• **Activity**:
Filter the entries that follow, copying every line in which the word "ground" appears.

Saved data entries

DFT results

We ran GFN1-xTB (tight binding) on rhombohedral InB4NAs4 (space group R3m) (+2.4% (10-10) biaxial strain) and found that its lowest q = 0 optical phonon frequency ν_opt (minus sign if imaginary) is 54.50 cm-1. When tetragonal Ba2Sr2Cu intermetallic (space group P4/mmm) is calculated with DFT-PBEsol, the C33 is 28.27 GPa, the C44 is 8.72 GPa, the isotropically averaged Drude plasma energy is 2.322 eV, the basal-plane Drude plasma energy ħω_p is 2.334 eV, the bare c-axis plasma frequency ωp,c is 2.297 eV and the direction-averaged resistivity scaling figure of merit (ρ0λ) is 30.54 10⁻¹⁶ Ω m². When tetragonal ZrNbGe2Sb2 (space group P4mm) is calculated with DFT-PBEsol, the V/N is 19.6 Å³ per atom. We ran DFT-PBEsol on rhombohedral BiFeB2O6 (space group R-3) (remark: not the ground state; without LO-TO splitting) and found that its maximum zone-center phonon frequency (no LO-TO splitting) is 1210 cm-1.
DFT results

Formula & System & Functional & Remark & Result \\
\hline
amorphous Ga-Zn-O with Ga:Zn = 5:1 & H that isn't a hydroxyl's at an O vacancy holding one H (charge 0; with one electron trapped on metals) & LAK on r2SCAN geometries & not checked against measurements; a learned potential made the glass; such forms are almost never the stable ones; some sites may ionize in a larger cell; some sites aren't minima in HSE06 & isotropic ¹H hyperfine coupling (mean over the 3 sites where it's bonded to 1 Ga and 1 Zn) 99 MHz \\
organosilicate glass (SiCOH) with one methyl group to each Si (modelled as Si22C22O33H66) & one Xe atom, at one cell's lowest site, centred 2.66 Å from the nearest atom of the undisturbed glass, closest contact Xe to H 2.84 Å & r2SCAN+rVV10 & not checked against measurements; the glass is a bond-switching model & E_sol (vs. free gas, < 0 if bound) -0.15 eV; E_sol(with ZPE) − E_sol(without ZPE) 0.01 eV \\
pseudomorphic Fe on graphene & 1 ML film & r2SCAN+rVV10 & - & WF 5.00 eV; shortest distance between the first layer and substrate C atoms 3.47 Å; average Bader charge of the first-layer atoms 0.01 e; magnitude of the Hirshfeld spin moment per top-layer atom 2.94 μ_B; top-layer d-band center, εd − EF -1.08 eV \\
MoOCl₄(ads) → MoOCl₃(ads) + Cl(ads) on Mo(110) at a B precoverage of 23.2 nm⁻² & surface cell area 1.12 nm² & rev-vdW-DF2 & this method puts whole depositions too far uphill; an adsorbed state may be short-lived & ΔrE for separately adsorbed species -2.07 eV \\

SCAN+rVV10 run on Rh6Al2B (1 1 1) [Fm-3m, #225], 18.0 Å film finished: work function = 5.02 eV
HSE06 hybrid DFT run on SrRuSn3 (1 0 0) [I4mm, #107], 9.6 Å film finished: work function = 3.85 eV
SOGGA run on Mn2AlSi (1 0 0) [I4/mmm, #139], 7.5 Å film finished: work function = 4.56 eV
HSE06 hybrid DFT run on TiIrCuAl (1 1 0) [F-43m, #216], 4.3 Å film finished: work function = 4.30 eV
r2SCAN meta-GGA run on IrSn2, (311) film, about 8 Å thick, with Pb for the outermost Sn finished: work function = 4.31 eV
r2SCAN meta-GGA run on V2RhPd2 (1 1 0) [I4/mmm, #139], 3.8 Å film finished: work function = 4.70 eV
mBEEF run on IrAl6Si2 (10-10) [P-62m, #189], 17.3 Å film finished: work function = 3.94 eV
r2SCAN meta-GGA run on TiNbNi2Zn2, (10-10) film, about 15 Å thick finished: work function = 4.85 eV
HSE06 hybrid DFT run on Au6Ag5In, (001) film, about 12 Å thick ({110} on the underlying tetragonal axes), with Pd for the outermost Au finished: work function = 4.39 eV
r2SCAN meta-GGA run on BaAg3In [I4mm], (100) surface, 7.5 Å film finished: work function = 3.52 eV
r2SCAN+SOC run on ScZrS (1 0 0) [P4/nmm, #129], 3.6 Å film finished: work function = 3.22 eV
r2SCAN meta-GGA run on Mg3Y3Au2Ga (10-10) [P-62m, #189], 6.6 Å film finished: work function = 3.16 eV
compound  symmetry  case  method  surface formation energy [J m⁻²]
CuHg2BS4(102) surface  I-4  -  r2SCAN  0.29
Ti3NbC(100) surface  C2/m  -  r2SCAN  2.14
CaLaGa3OS6(111) surface  P21  -  r2SCAN+rVV10  0.81
Cu2MnAlSe4(112) surface  I-4  -  r2SCAN  0.51
Ti3Bi(001) surface  Cmcm  -  r2SCAN  1.19
Sr3Pt4Cd7(011) surface  Immm  -  r2SCAN  0.66
La2TeS2  P-3m1  (01-12) surface  r2SCAN+rVV10  0.69
PbLa2S4(110) surface  I-42d  -  r2SCAN+rVV10  0.82
SrBiO2Cl(010) surface  Cmcm  -  r2SCAN+rVV10  0.48
Sc2N(10-17) surface  R-3m  -  PBEsol  1.50
BiScS3  R3c  (0001) surface  r2SCAN+rVV10  0.69
Li4YAs2(0001) surface  R-3m  -  r2SCAN  0.54
Y2Ge3(121) surface  Immm  -  r2SCAN  0.94
Nb3Mo  Fm-3m  (211) surface  r2SCAN  2.72
Hf4GaSi(210) surface  P4/mcc  -  r2SCAN  2.39
Sr2LuBiO6  P21/c  (001) surface  r2SCAN  1.17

Computed values

VMnFeGa (space group F-43m) by MS-B86bl (remark: doubtful) => net moment 0.25 μB/atom; vs measured: VMnFeGa (alloy, disordered L2_1-type Heusler, Fe/Mn mixed 50:50, Fm-3m): saturation moment per atom = 0.23 μB (5 K, isothermal magnetization)
Pt$_3$Nb (space group Pm-3m), lattice parameters set to NbIr$_3$ values by PBEsol+D3(BJ) => theoretical band gap 0.00 eV
ReSnSe$_4$ (space group P2/m) by optB88-vdW => energy of formation -0.19 eV/atom
CoNa2S2 (space group Ibam) by LDA => density of states within about 0.2 eV of the Fermi level 0.732 states/eV per atom, spin polarisation near the Fermi level -82.80 %, largest spin moment on one atom 2.133 μB
silver chromium thiophosphate (space group P2/c) by TASK (remark: not the ground state) => largest spin moment on one atom 3.343 μB
LiMgAg2Au3 (space group C2) by r²SCAN => density of states within about 0.2 eV of the Fermi level 0.249 states/eV per atom, shear modulus (Hill average) 23.90 GPa, Young's modulus (Hill average) 65.52 GPa, Poisson's ratio (Hill average) 0.371, longitudinal speed of sound in a polycrystal 3.283 km/s, transverse speed of sound in a polycrystal 1.488 km/s
In$_2$CuAg$_2$Pt (space group P3m1) by r²SCAN => density 11.21 g/cm³, mean distance to the nearest neighbour 2.757 Å, lattice constant a 4.610 Å, lattice constant c 5.669 Å, mean distance from the Pt site to its 14 nearest neighbours 3.022 Å
Pt$_3$Rh$_2$Fe (space group P3m1) by GGA-PBEsol => net moment 0.44 μB/atom
Ag2Tl (space group Cmcm) by HSE => energy of formation 0.06 eV/atom
GeSbTe$_3$ (space group R-3) by v2-sregTM => theoretical smallest direct gap 0.151 eV
CoPt$_3$Ge$_4$ (space group Pm) by HSE => energy of formation -0.46 eV/atom
BiCu$_2$LaO$_2$S$_2$ (space group Cmm2) by GGA-PBEsol (remark: doubtful) => hole mass (harmonic mean over directions) 1.435 m_e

DFT results

According to r2SCAN ΔSCF on r2SCAN+rVV10 geometries, a surface Ni atom (bonded to H, 6 Al and 4 Ni, and to Si of the adsorbate; level with the adsorbate-free surface's top heavy atom; one of 2 alike) beside intact adsorbed SiH3(NiPr2) on bare NiAl(110) surface (surface concentration Γ = 1.08 nm⁻²) (remark: its lab check passed, but had no case like this; partly dissociated, with a bond stretched by over 18%) has a Ni 2p3/2 core-level binding energy relative to E_F (calibrated against one experimental peak) of 853.30 eV, a Ni 2p3/2 BE shift from the substrate signal of 0.43 eV, an initial-state Ni 2p3/2 chemical shift referenced to the substrate signal of 0.48 eV and a Ni 2p3/2 core-level shift from the substrate line (final-state part only) of -0.05 eV.
According to RPBE ΔSCF on r2SCAN+rVV10 geometries, a surface Ni atom (bonded to 4 Si, and to Cl of the adsorbate; 0.2 Å above the adsorbate-free surface's top heavy atom) beside intact adsorbed AlCl3 on pristine NiSi(010) in the Pnma setting with b as the smallest lattice parameter (surface concentration Γ = 0.89 nm⁻²) (remark: its lab check passed, but had no case like this; the thin slab distorts; the surface is metastable, as it has a lower form; its calibration, in a metal, may not carry over) has a Ni 2p3/2 core-level binding energy relative to E_F (calibrated against one experimental peak) of 852.85 eV.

DFT results

r²SCAN+rVV10 predicts that Nb₃Al₂Mo₃ (No. 71) has a calculated bandgap energy of 0.00 eV.
SOGGA predicts that ordered In₀.₂₅Ga₀.₇₅P₀.₇₅Sb₀.₂₅ (No. 156) has a bulk modulus K of 69 GPa.
HSE06 hybrid DFT gives Al₄SiO₈ (No. 12) (-1.2% equibiaxial strain in (001)) a d_max from Si to its first coordination shell of 1.838 Å and an ε_zz (z normal to the (001) plane) of 0.723 %.
r2SCAN meta-GGA predicts that TaNb5Mo6 (Immm) (+3% biaxial strain in the (100) plane) has a d_max from Ta to its first coordination shell of 2.872 Å and an ε_zz (z normal to the (100) plane) of -3.080 %.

tungsten molybdenum selenide WMoSe4 in Pmma, orthorhombic, (100)-plane biaxial strain: +2%; PBE+D3(BJ); energy relative to the unstrained cell 10.46 meV/atom; mean in-plane stress, positive in tension 4.203 GPa
A15 V3As, (110)-plane biaxial strain: +1.5%; DFT (PBEsol); volume 13.0 Å³ per atom
cesium lithium lutetium chloride Cs2LiLuCl6 in R-3m, rhombohedral, +2.4% [11-20] uniaxial strain; CHGNet 0.3.0+D3(BJ) (machine-learned potential); volume 28.5 Å³ per atom
Fe-Pt-Ni compound Fe2PtNi in Pmmm, orthorhombic, (010)-plane biaxial strain: +4.5%; revPBE; density of states within about 0.2 eV of the Fermi level 0.759 states/eV per atom; mean Fermi velocity 3.352 10⁵ m/s; spin polarisation near the Fermi level -59.00 %; largest spin moment on one atom 2.833 μB
ScGaN2 in P4/mmm, on the lattice of ScInN2; PET-OMAD-S (machine-learned potential); elastic constant C44 128.2 GPa
TlBiSeTe in R3m, rhombohedral, (0001)-plane biaxial strain: -2%; DFT (PBEsol); lattice constant a 4.281 Å; lattice constant c 23.23 Å; density 8.377 g/cm³; mean distance to the nearest neighbour 3.040 Å; shortest distance from Se to its first shell of neighbours 2.976 Å; longest distance from Se to its first shell of neighbours 3.126 Å
titanium silicide TiSi in Cmmm, orthorhombic, (001)-plane biaxial strain: +1.5%; DFT-LDA; lowest optical phonon at the zone centre (negative if imaginary) 147.4 cm⁻¹
molybdenum ruthenium silicide MoRuSi in P-62m, hexagonal; DFT (PBE); lattice constant a 6.194 Å; lattice constant c 3.847 Å; density 8.772 g/cm³; mean distance to the nearest neighbour 2.460 Å
Fe3N4 in Fd-3m; DFT (PBEsol) (remark: doubtful); energy of formation 0.09 eV per atom
ZnGeN2 in P3m1, trigonal, (0001)-plane biaxial strain: +2.25%; DFT (PBEsol); calculated band gap 0.00 eV [measured: unstrained ZnGeN2 (Pna21): band gap = 3.4 eV (photoluminescence)]
La-Pt-Pd-Bi compound La2PtPdBi2 in R3m, rhombohedral; DFT (PBE); lowest optical phonon at the zone centre (negative if imaginary) 56.50 cm⁻¹
chalcopyrite CuInSe2 in I-42d, +1.5% biaxial strain in the (001) plane, other dimensions held; DFT (PBEsol); lowest optical phonon at the zone centre (negative if imaginary) 59.29 cm⁻¹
Formula; Space group; Functional; Remark; Excess enthalpy over a mechanical mixture of Fm-3m Ba2SnBiO6 and Fm-3m Sr2SnBiO6 [meV atom⁻¹]
BaSrSnBiO6; F-43m; AM05; doubtful: it includes the strain energy of another functional's geometry; 2.200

Calculated properties

According to PBE0-D3(BJ)/SMD//B3LYP-D4, Si-N bond scission by aqueous HF in Si(NHSiH3)F2-NHSiH3 (a model cluster for Si3N4) (3 further explicit waters, etchant at 1 mol/L, associative path) (remark: this method missed its lab check; ωB97M-V's Si-N barriers are far below those from measured etch rates) has an effective activation Gibbs energy at 25 °C (maximum rise above the lowest preceding minimum, reactants included) of 42.9 kJ/mol and a log10 k (Eyring, per bond, k in s⁻¹, 25 °C, 1 M etchant) of 5.3.
According to PBEsol + non-self-consistent spin-orbit coupling on rescaled r²SCAN geometries, WSi2 in I4/mmm (remark: not checked against measurements) has a bulk Sharvin conductance per unit area in the [001] direction at room temperature of 0.148 ×10¹⁵ S/m².
At the B2GP-PLYP-D3(BJ)//ωB97X-D3(BJ) level, the gas-phase dissociative ionization e⁻ + SiH2(OMe)2 → SiH(OMe)2⁺ + H + 2 e⁻ (remark: not checked against measurements) shows a thermodynamic energy threshold E_thr at 0 K of 10.20 eV.
At the scalar-relativistic r²SCAN level, a two-atom system of uncharged Hf and Ir in free space (lowest electronic state found, positive if the Ir end is positive) shows a permanent dipole moment (PDM) at R = 0.45 Å of -1.51 D, a permanent dipole moment (PDM) at R = 0.5 Å of -1.82 D, a permanent dipole moment (PDM) at R = 0.6 Å of -2.04 D, a permanent dipole moment (PDM) at R = 0.7 Å of -5.28 D, a permanent dipole moment (PDM) at R = 0.8 Å of -4.09 D and a permanent dipole moment (PDM) at R = 0.9 Å of -3.71 D.
At the HSE06 hybrid DFT level, a Si dangling bond (backed by two Si and one Ge) with added H near the interface of HfO2/SiO2 on Si0.5Ge0.5(001) strained to Si (0.6 Å into the Si0.5Ge0.5 from interface 4, the lower (001) face of Si0.5Ge0.5 against SiO2) (remark: one site in one model; a lower structure may be missing; includes a wider rearrangement of the stack; this method missed its lab check) shows a binding energy (positive if bound) relative to interstitial H 6.7 Å into the Si0.5Ge0.5 (Fermi level at the VBM of Si0.5Ge0.5) of 2.25 eV.
At the HSE06 hybrid DFT level, amorphous gallium zinc oxide (Ga:Zn = 1:1 in atomic ratio) with interstitial oxygen (at a site where it rests at charge 0 as a peroxide ion, with O bonded to Ga at 1.91 Å, Zn at 2.00 Å, and O bonded to Ga at 1.89 Å, Zn at 2.32 Å) (remark: a learned potential made the glass; not checked against measurements, and a related check on crystals missed; a single hole may be bound too weakly; one site in one model; a lower form of another sort isn't counted) shows a U_eff of -1.16 eV.
At the harmonic transition-state theory on rev-vdW-DF2 level, the elementary step CH2NH* → CHNH* + H* at the Co/Si-terminated (110) surface of CoSi2 (remark: this method missed its lab check on barriers) shows a 200 °C forward rate constant, log10(k/s⁻¹) of 7.8, a 300 °C forward rate constant, log10(k/s⁻¹) of 8.6, a 400 °C forward rate constant, log10(k/s⁻¹) of 9.3, a log10 of the reverse reaction rate per site in s⁻¹ at unit coverages and 300 °C of 10.0 and a log₁₀ of the surface reaction probability per collision from the gas phase at 300 °C of 0.0.
At the r²SCAN on r²SCAN+rVV10 geometries level, a surface Ga atom (bonded to 3 O, and to F of the adsorbate; 1.8 Å below the adsorbate-free surface's top heavy atom) beside reacted XeF2 (split into Xe (on Zn) and 2 × F (on Ga)) on pristine am-InGaZnO4 surface (coverage 0.86 per nm²) (remark: one small patch, and a learned potential made the glass; other products may be lower) shows a net Bader charge of the gallium atom in the ground state of 1.94 e and a Ga Bader charge (core-hole state, incl. hole charge) of 2.33 e.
First-principles data

Q: What does PBEsol give for the (101) surface of Ti5Si4 [P41212]?
A: The work function is 4.60 eV.

Task: estimate the r²SCAN result for the (110) surface plane of HfAu2 [I4/mmm, #139].
Answer: work function 4.50 eV

Q: What does r2SCAN+rVV10 give for the (110) surface plane of perovskite-type LuRh3B?
A: The work function is 4.23 eV.

Q: What does r²SCAN give for the (201) surface plane of YCu4Al [Cmmm, #65]?
A: The work function is 3.97 eV.

Q: What does r²SCAN give for the (301) surface of ScPd4Au4 [I4/mmm]?
A: The work function is 4.82 eV.

Q: What does r²SCAN give for the (1-10) surface plane of ordered NiGe0.125Si0.875 [P-1, #2] (spin polarization neglected)?
A: The work function is 4.57 eV.

Task: estimate the r²SCAN result for the (10-2) surface of Pt5Se4 [P21/c].
Answer: work function 5.24 eV

Q: What does r²SCAN give for the (20-1) surface plane of Ti3V3Ge5 [C2/m, #12]?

• **Answer section**:
We ran GFN1-xTB (tight binding) on rhombohedral InB4NAs4 (space group R3m) (+2.4% (10-10) biaxial strain) and found that its lowest q = 0 optical phonon frequency ν_opt (minus sign if imaginary) is 54.50 cm-1. When tetragonal Ba2Sr2Cu intermetallic (space group P4/mmm) is calculated with DFT-PBEsol, the C33 is 28.27 GPa, the C44 is 8.72 GPa, the isotropically averaged Drude plasma energy is 2.322 eV, the basal-plane Drude plasma energy ħω_p is 2.334 eV, the bare c-axis plasma frequency ωp,c is 2.297 eV and the direction-averaged resistivity scaling figure of merit (ρ0λ) is 30.54 10⁻¹⁶ Ω m². When tetragonal ZrNbGe2Sb2 (space group P4mm) is calculated with DFT-PBEsol, the V/N is 19.6 Å³ per atom. We ran DFT-PBEsol on rhombohedral BiFeB2O6 (space group R-3) (remark: not the ground state; without LO-TO splitting) and found that its maximum zone-center phonon frequency (no LO-TO splitting) is 1210 cm-1.
silver chromium thiophosphate (space group P2/c) by TASK (remark: not the ground state) => largest spin moment on one atom 3.343 μB
At the r²SCAN on r²SCAN+rVV10 geometries level, a surface Ga atom (bonded to 3 O, and to F of the adsorbate; 1.8 Å below the adsorbate-free surface's top heavy atom) beside reacted XeF2 (split into Xe (on Zn) and 2 × F (on Ga)) on pristine am-InGaZnO4 surface (coverage 0.86 per nm²) (remark: one small patch, and a learned potential made the glass; other products may be lower) shows a net Bader charge of the gallium atom in the ground state of 1.94 e and a Ga Bader charge (core-hole state, incl. hole charge) of 2.33 e.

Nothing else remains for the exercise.